▶ _Supplied text_
****************
Many of the NAICS sectors feature combinations of old SIC divisions, while others are long-neglected economic sectors. For instance, the NAICS has an information sector that includes all establishments that create, disseminate, or provide the means to distribute information. "So everything from data-processing services to motion pictures, broadcasting, and sound recording industries ended up here, as did newspaper, book, and periodical publishers, previously classified as manufacturing, and software publishers, previously included in SIC services," explained Sabrosk. "There are 34 industries in this sector, of which, 20 are new, such as paging, cellular, wireless, and satellite communications. In NAICS, publishing—including reporting, writing, and editing—appears as a major economic activity in its own right, whereas printing remains in NAICS manufacturing. Software publishing goes here because creating a copyrighted product and brining it to market equates to the creative process for other types of intellectual products." This sector's creation will enable the U.S. government and business (and other governments and business enterprises for that matter) to track the tremendous impact of information-based industries on the U.S., Canadian, and Mexican economies for the very first time.
****************
▶ _Your goal_
Using the text on the NAICS information sector, please mark each statement yes if it agrees with the text or no if it does not, and quote the deciding words exactly. 1. Of the industries in the information sector, 14 are new. 2. Under NAICS, printing is still part of manufacturing. 3. Software publishers were previously included in SIC services.
****************
rhombohedral Cd₄ZnTe₅ (cadmium zinc telluride) (R3m, #160) by r2SCAN+rVV10 → ρ 5.75 g cm⁻³, energy relative to the most stable decomposition products 14 meV/atom, cohesion energy 2.46 eV/atom
russellite Bi₂WO₆ by r²SCAN → ρ 9.28 g cm⁻³, energy relative to the most stable decomposition products -44 meV/atom, cohesion energy 5.11 eV/atom [experiment: density 9.5 g/cm³]
tetragonal GeO₂ by r²SCAN → ρ 6.19 g cm⁻³, energy relative to the most stable decomposition products -471 meV/atom, cohesion energy 4.97 eV/atom [experiment: density 6.2777 g/cm³ (rutile, 298 K, X-ray density), cohesive energy 340.9 kcal/mol (rutile)]
tetragonal intermetallic Hf₂Co₂SnBi (P-4m2, #115) by r²SCAN → ρ 11.61 g cm⁻³, energy relative to the most stable decomposition products 36 meV/atom, cohesion energy 4.94 eV/atom, density of states at the Fermi energy 1.01 per eV per atom
monoclinic Mg₂AlF₇ (magnesium aluminum fluoride) (C2/m, #12) by r²SCAN → ρ 2.85 g cm⁻³, energy relative to the most stable decomposition products 79 meV/atom, cohesion energy 5.09 eV/atom
Ge2SbAs3 (Pbam) by r2SCAN+rVV10 → ρ 5.43 g cm⁻³, energy relative to the most stable decomposition products -7 meV/atom, cohesion energy 3.40 eV/atom
Hf4N3Se2 (R-3m) by r²SCAN → ρ 11.03 g cm⁻³, energy relative to the most stable decomposition products 118 meV/atom, cohesion energy 6.66 eV/atom, density of states at the Fermi energy 0.25 per eV per atom
SiTe (P213) by r2SCAN+rVV10 → ρ 5.15 g cm⁻³, energy relative to the most stable decomposition products 342 meV/atom, cohesion energy 3.38 eV/atom
rhombohedral BiInO₃ (bismuth indium oxide) (R3c, #161) by r²SCAN → ρ 8.52 g cm⁻³, energy relative to the most stable decomposition products 31 meV/atom, cohesion energy 4.18 eV/atom
Li2BiSbS4 (R-3m) by r2SCAN+rVV10 → ρ 4.75 g cm⁻³, energy relative to the most stable decomposition products 24 meV/atom, cohesion energy 3.40 eV/atom
Au2InAlTe4 (I222) by r²SCAN → ρ 6.71 g cm⁻³, energy relative to the most stable decomposition products 8 meV/atom, cohesion energy 3.09 eV/atom
hexagonal Nb₂BSe (P6₃/mmc, #194) by PBEsol → ρ 7.74 g cm⁻³, energy relative to the most stable decomposition products 38 meV/atom, density of states at the Fermi energy 0.35 per eV per atom
cubic Tl₃VSe₄ (thallium vanadium selenide) (I-43m, #217) by r²SCAN → ρ 6.79 g cm⁻³, energy relative to the most stable decomposition products -64 meV/atom, cohesion energy 3.29 eV/atom
γ-BiB₃O₆ (P2₁/c, #14) by r²SCAN → ρ 6.12 g cm⁻³, energy relative to the most stable decomposition products 23 meV/atom, cohesion energy 6.07 eV/atom [experiment: BiB3O6 (C2): density 4.9 g/cm³]
tetragonal Nb₁₁Tc₆H (niobium technetium hydride) (I-4m2, #119) by r²SCAN → ρ 9.36 g cm⁻³, energy relative to the most stable decomposition products 32 meV/atom, cohesion energy 6.45 eV/atom, density of states at the Fermi energy 0.45 per eV per atom
orthorhombic Cu₂Ta₄O₁₁ (copper tantalum oxide) (C222₁, #20) by r2SCAN+U → ρ 8.15 g cm⁻³, energy relative to the most stable decomposition products 25 meV/atom
tetragonal Sr₂BiO (strontium bismuth oxide) (P4/nmm, #129) by r²SCAN → ρ 5.82 g cm⁻³, energy relative to the most stable decomposition products 149 meV/atom, cohesion energy 4.03 eV/atom, density of states at the Fermi energy 0.54 per eV per atom
Li4Be3B3 (Im-3m) by r²SCAN → ρ 1.54 g cm⁻³, energy relative to the most stable decomposition products 254 meV/atom, cohesion energy 3.52 eV/atom, density of states at the Fermi energy 0.23 per eV per atom
WOs3B8 (P63/mmc) by r²SCAN → ρ 12.82 g cm⁻³, energy relative to the most stable decomposition products -5 meV/atom, cohesion energy 7.10 eV/atom, density of states at the Fermi energy 0.15 per eV per atom
rhombohedral Sb₄Te₃ (R-3m, #166) by rev-vdW-DF2 → ρ 6.38 g cm⁻³, energy relative to the most stable decomposition products 4 meV/atom, density of states at the Fermi energy 0.03 per eV per atom
orthorhombic LuHf₃C₄ (lutetium hafnium carbide) (Cmmm, #65) by r²SCAN → ρ 12.22 g cm⁻³, cohesion energy 7.62 eV/atom, density of states at the Fermi energy 0.264 per eV per atom
AlVO4 (C2/m) by r²SCAN → ρ 3.71 g cm⁻³, energy relative to the most stable decomposition products 10 meV/atom, cohesion energy 6.11 eV/atom
trigonal MoTe₂ (molybdenum telluride) (P-3m1, #164) by vdW-DF3-opt2 → ρ 7.75 g cm⁻³, energy relative to the most stable decomposition products 56 meV/atom, density of states at the Fermi energy 0.13 per eV per atom [experiment: MoTe2 (hexagonal, P63/mmc): density 7.7 g/cm³ (298 K)]
D019 Mn₃Ge by r²SCAN → ρ 7.22 g cm⁻³, energy relative to the most stable decomposition products 36 meV/atom, cohesion energy 3.51 eV/atom, density of states at the Fermi energy 0.59 per eV per atom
****************
▶ _Result for this task_
1. No: "There are 34 industries in this sector, of which, 20 are new"
2. Yes: "printing remains in NAICS manufacturing"
3. Yes: "software publishers, previously included in SIC services"